I really think you guys are comparing apples and oranges here.
Most people aren't, and likely shouldn't buy an EV for the outright performance (besides the Plaid, obviously). EV's, and Tesla's in particular, have a lot of merits that a conventional ICE just cannot match. For example, instant acceleration at any time, very little maintenance, much cheaper to "fuel", higher residual value, and so on.
However, I don't think any of us are blind to the fact that a M3P is not the fastest straight line performance vehicle you can buy and build for $60k. But, of course, there's a lot of compromises you are going to make in doing that. Whether it be expensive maintenance, hard to find and expensive fueling, high depreciation, a plethora of modifications, a pre-owned vehicle, etc, etc - this just isn't an argument over what's ultimately fastest but rather what suits your needs best.

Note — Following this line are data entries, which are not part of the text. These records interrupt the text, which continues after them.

Computed values

[PET-OMat-S+D3(BJ) (machine-learned potential)] Bi2SSe2 [Cm]: GH = 18.01 GPa, Young's modulus (Voigt–Reuss–Hill average) = 46.10 GPa, ν_VRH = 0.280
DFT results

a-InGaZnO4 cooled at a rate of 270 × 10¹² K/s, O atom (bonded to 3 In and 1 Zn; 3.78 Å from the defect) at interstitial H (charge +1; as a hydroxyl; nearest metals Zn at 2.6 Å, Zn at 2.6 Å, Zn at 2.7 Å, In at 2.9 Å and Ga at 3.1 Å) by LAK on r²SCAN geometries (remark: such values missed their lab check; a learned potential made the glass) -> ¹⁷O quadrupolar coupling constant C_Q -1.61 MHz
a-InGaO (In:Ga = 1:2), O atom (bonded to 2 In and 1 Ga; 2.62 Å from the defect) at interstitial H (charge -1; as H on metal; nearest metals In at 1.8 Å, In at 2.0 Å, Ga at 2.8 Å, In at 3.0 Å and In at 3.6 Å) by HSE06 on r²SCAN geometries (remark: such values missed their lab check; a learned potential made the glass; usually not the lowest form at this charge; includes a lasting rearrangement of the glass) -> ¹⁷O quadrupolar coupling constant C_Q 4.74 MHz
amorphous In-Ga-Zn-O (In:Ga:Zn = 5:1:6), O atom (bonded to 2 In, 1 Ga and 1 Zn at 1.89 to 2.48 Å), pristine structure from quench run 4 by LAK on r²SCAN geometries (remark: such values missed their lab check; a learned potential made the glass) -> ¹⁷O quadrupolar coupling constant C_Q -2.67 MHz
amorphous In-Zn oxide (In:Zn = 5:1), O atom (bonded to 4 In; 3.37 Å from the defect) at an O vacancy holding two H (charge +2; as one H on metal and a hydroxyl; the missing O was bonded to 3 In; nearest metals In at 2.1 Å, In at 2.1 Å, In at 2.3 Å, In at 3.4 Å and In at 3.6 Å) by LAK on r²SCAN geometries (remark: such values missed their lab check; a learned potential made the glass; includes a lasting rearrangement of the glass) -> ¹⁷O quadrupolar coupling constant C_Q -2.71 MHz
- Sn at the Σ13 symmetric tilt grain boundary of bcc Mo with boundary plane (431) and tilt axis [-111], Mo-site substitution, d = 1.7 Å from the GB plane, GB area per solute 1.01 nm²: r²SCAN (remark: this method missed its lab check) segregation energy from a substitutional site in bulk Mo (negative if bound) -0.20 eV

At the end of the day, the M3P is a great car because it checks so many boxes right from the factory. However, if you want to lay down the fastest quarter mile times possible, it's probably not the car for you.
For me personally, while there are a LOT of compromises to tracking an EV right now (charging infrastructure/time, battery current limitations, crazy high energy usage, etc), those are balanced for me with showing people what EV's are capable of, having a smaller carbon impact, cheap fuel costs, lower consumables cost, higher residual value, etc.
Buy what is going to work best for YOU.